A histogram plots the frequency of values falling within certain ranges (called bins). It's ideal for:
-
Understanding data distribution
-
Detecting skewness, modality, and outliers
-
Comparing datasets
Unlike bar charts (which show categorical data), histograms show the distribution of continuous numerical data.
Creating a Basic Histogram in Matplotlib
import matplotlib.pyplot as plt
data = [22, 87, 5, 43, 56, 73, 55, 54, 11, 20, 51, 5, 79, 31, 27]
plt.hist(data)
plt.title("Basic Histogram")
plt.xlabel("Value")
plt.ylabel("Frequency")
plt.show()
By default, Matplotlib chooses 10 bins.
Customizing Bins
Set Number of Bins
plt.hist(data, bins=5)
Custom Bin Edges
bins = [0, 20, 40, 60, 80, 100]
plt.hist(data, bins=bins)
Customizing Appearance
Bar Color
plt.hist(data, color='skyblue')
Edge Color
plt.hist(data, edgecolor='black')
Transparency
plt.hist(data, color='orange', alpha=0.7)
Full Example with Labels and Grid
data = [22, 87, 5, 43, 56, 73, 55, 54, 11, 20, 51, 5, 79, 31, 27]
plt.hist(data, bins=8, color='teal', edgecolor='black')
plt.title("Data Distribution")
plt.xlabel("Data Range")
plt.ylabel("Frequency")
plt.grid(axis='y', linestyle='--', alpha=0.6)
plt.tight_layout()
plt.show()
Histogram with Density (Probability) Plot
Show normalized frequencies using density=True
:
plt.hist(data, bins=8, density=True, color='coral', edgecolor='black')
plt.title("Probability Distribution")
Comparing Multiple Histograms
Use label
and alpha
for overlayed histograms:
import numpy as np
data1 = np.random.normal(60, 10, 1000)
data2 = np.random.normal(70, 15, 1000)
plt.hist(data1, bins=20, alpha=0.5, label='Dataset 1')
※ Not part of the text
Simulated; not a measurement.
{"formula": "Tl2Mo2O7", "space_group": "P-1", "property": "electric field gradients and quadrupole couplings", "method": {"name": "r²SCAN", "program": "dft", "known_error": "In our tests on 74 crystals, 83 quadrupole couplings of various elements lay typically 10% from the measured ones, and within 25% four times in five, though small ones can be far off."}, "notes": ["The gradients are for atoms at rest. Vzz is the tensor's principal value of largest size. A coupling is the size of eQVzz/h, for the isotope's tabulated quadrupole moment Q (Stone, IAEA, INDC(NDS)-0833, 2021). A site's number counts its element's sites in the structure's order.", "Spin–orbit coupling is left out, which can move the gradients at and beside Tl. In our tests it moved some heavy elements' by next to nothing, and Bi's in Bi₂Se₃ by over half.", "We haven't compared a gradient at Tl1 and Tl2 with measurement, so the known error doesn't cover it.", "The remaining notes are on the crystal's structure and ground state.", "The gap in r²SCAN is typically 20 to 30% too narrow, by our tests."], "caution": "Some of these results are doubtful; see the notes after them.", "structure": {"cell": {"a": 7.191, "b": 7.321, "c": 7.726, "alpha": 83.56, "beta": 67.71, "gamma": 87.12}, "sites": [["Tl", "2i", 0.1837, 0.3205, 0.3518], ["Tl", "2i", 0.2614, 0.8711, 0.0724], ["Mo", "2i", 0.2552, 0.4174, 0.8024], ["Mo", "2i", 0.3315, 0.8507, 0.5484], ["O", "2i", -0.0028, 0.4008, 0.8514], ["O", "2i", 0.1205, 0.9598, 0.6937], ["O", "2i", 0.2311, 0.7065, 0.441], ["O", "2i", 0.326, 0.2961, 0.9753], ["O", "2i", 0.3395, 0.6575, 0.7598], ["O", "2i", 0.3796, 0.3141, 0.5936], ["O", "2i", 0.4517, 0.0303, 0.3592]], "relaxed_in": "r²SCAN", "starting_structure": "a guess, made by putting other elements into another crystal's structure, and relaxing or resizing it with learned potentials"}, "values": {"sites": {"Tl1": {"Vzz_1e21_V_per_m2": 9.7, "asymmetry": 0.45}, "Tl2": {"Vzz_1e21_V_per_m2": -8.0, "asymmetry": 0.68}, "Mo1": {"Vzz_1e21_V_per_m2": 5.07, "asymmetry": 0.23, "isotope": "95Mo", "quadrupole_coupling_size_MHz": 2.7, "highest_NQR_line_MHz": 0.801}, "Mo2": {"Vzz_1e21_V_per_m2": 6.94, "asymmetry": 0.68, "isotope": "95Mo", "quadrupole_coupling_size_MHz": 3.69, "highest_NQR_line_MHz": 1.03}, "O1": {"Vzz_1e21_V_per_m2": -2.19, "asymmetry": 0.63, "Vzz_axis": "at 84° to its shortest bond (to Mo)", "isotope": "17O", "quadrupole_coupling_size_MHz": 1.35, "highest_NQR_line_MHz": 0.381}, "O2": {"Vzz_1e21_V_per_m2": 2.23, "asymmetry": 0.08, "Vzz_axis": "at 83° to its shortest bond (to Mo)", "isotope": "17O", "quadrupole_coupling_size_MHz": 1.38, "highest_NQR_line_MHz": 0.413}, "O3": {"Vzz_1e21_V_per_m2": 3.64, "asymmetry": 0.56, "Vzz_axis": "at 75° to its shortest bond (to Mo)", "isotope": "17O", "quadrupole_coupling_size_MHz": 2.25, "highest_NQR_line_MHz": 0.641}, "O4": {"Vzz_1e21_V_per_m2": 1.58, "asymmetry": 0.98, "isotope": "17O", "quadrupole_coupling_size_MHz": 0.977, "highest_NQR_line_MHz": 0.259}, "O5": {"Vzz_1e21_V_per_m2": 4.84, "asymmetry": 0.47, "Vzz_axis": "at 27° to its shortest bond (to Mo)", "isotope": "17O", "quadrupole_coupling_size_MHz": 2.99, "highest_NQR_line_MHz": 0.863}, "O6": {"Vzz_1e21_V_per_m2": 2.96, "asymmetry": 0.27, "Vzz_axis": "at 13° to its shortest bond (to Mo)", "isotope": "17O", "quadrupole_coupling_size_MHz": 1.83, "highest_NQR_line_MHz": 0.541}, "O7": {"Vzz_1e21_V_per_m2": -2.74, "asymmetry": 0.26, "Vzz_axis": "at 77° to its shortest bond (to Mo)", "isotope": "17O", "quadrupole_coupling_size_MHz": 1.69, "highest_NQR_line_MHz": 0.502}}}, "ground_state": {"method": "r²SCAN", "program": "dft", "energy_above_hull_meV_per_atom": 0, "magnetic_order": "none"}, "notes_on_the_results": {"notes": ["By Löwdin's projections, O3's p orbital along the axis of Vzz holds 1.53 electrons, and the two across it 1.59 each on average; O5's p orbital along the axis of Vzz holds 1.54 electrons, and the two across it 1.68 each on average; O6's p orbital along the axis of Vzz holds 1.54 electrons, and the two across it 1.64 each on average. These counts move charge from anions to cations, so they compare only between sites with like neighbours, and to about 0.03 electron. In our tests an imbalance of under 0.2 electron followed the gradient poorly.", "Where the asymmetry is near 1, Vzz's sign and axis say little.", "The remaining notes are on the crystal's structure and ground state.", "Learned potentials relaxed some other structures of this formula and put them higher, and DFT didn't calculate them, so one may still be lower."]}, "run_times": {"this_property": ["r²SCAN single point with electric field gradients (22 atoms, 120 k-points): 22 s on 16 vCPUs (Intel Xeon).", "r²SCAN single point (22 atoms, 120 k-points): 31 s on 16 vCPUs (Intel Xeon).", "Together these used 14 vCPU-minutes."]}}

plt.hist(data2, bins=20, alpha=0.5, label='Dataset 2')
plt.title("Histogram Comparison")
plt.xlabel("Value")
plt.ylabel("Frequency")
plt.legend()
plt.show()
Histogram Orientation: Horizontal
plt.hist(data, orientation='horizontal')
Cumulative Histogram
plt.hist(data, bins=8, cumulative=True, color='slateblue')
Accessing Histogram Data
You can unpack the returned values:
counts, bin_edges, _ = plt.hist(data, bins=5)
print("Counts:", counts)
print("Bin Edges:", bin_edges)
Histogram with KDE (Using Seaborn)
For smoother density visualization:
import seaborn as sns
sns.histplot(data, kde=True)
plt.title("Histogram with KDE")
Tips for Using Histograms
Tip | Benefit |
---|---|
Use custom bins | Reveals more or less granularity |
Use density=True |
For probability distributions |
Add edgecolor |
Improves bar clarity |
Use alpha when overlaying |
Helps distinguish histograms |
Use KDE | Smoothes out the distribution |
⚠️ Common Pitfalls
Pitfall | Solution |
---|---|
Too few/many bins | Try different bins values |
Misinterpreted histogram | Add grid, labels, and legends |
Overlayed histograms hard to read | Use alpha and different colors |
Histogram instead of bar chart | Use plt.bar() for categorical data |
Summary Table
Parameter | Description | Example |
---|---|---|
data |
Input data | plt.hist(data) |
bins |
Bin count or edges | bins=10 or bins=[0,20...] |
color |
Fill color | color='skyblue' |
edgecolor |
Outline color | edgecolor='black' |
alpha |
Transparency (0 to 1) | alpha=0.6 |
density=True |
Normalize to probability | density=True |
orientation |
'vertical' or 'horizontal' |
orientation='horizontal' |
cumulative |
Accumulate values | cumulative=True |
✅ Complete Example
import matplotlib.pyplot as plt
import numpy as np
# Simulated exam scores
scores = np.random.normal(75, 10, 1000)
plt.figure(figsize=(10, 6))
plt.hist(scores, bins=20, color='steelblue', edgecolor='black', alpha=0.7)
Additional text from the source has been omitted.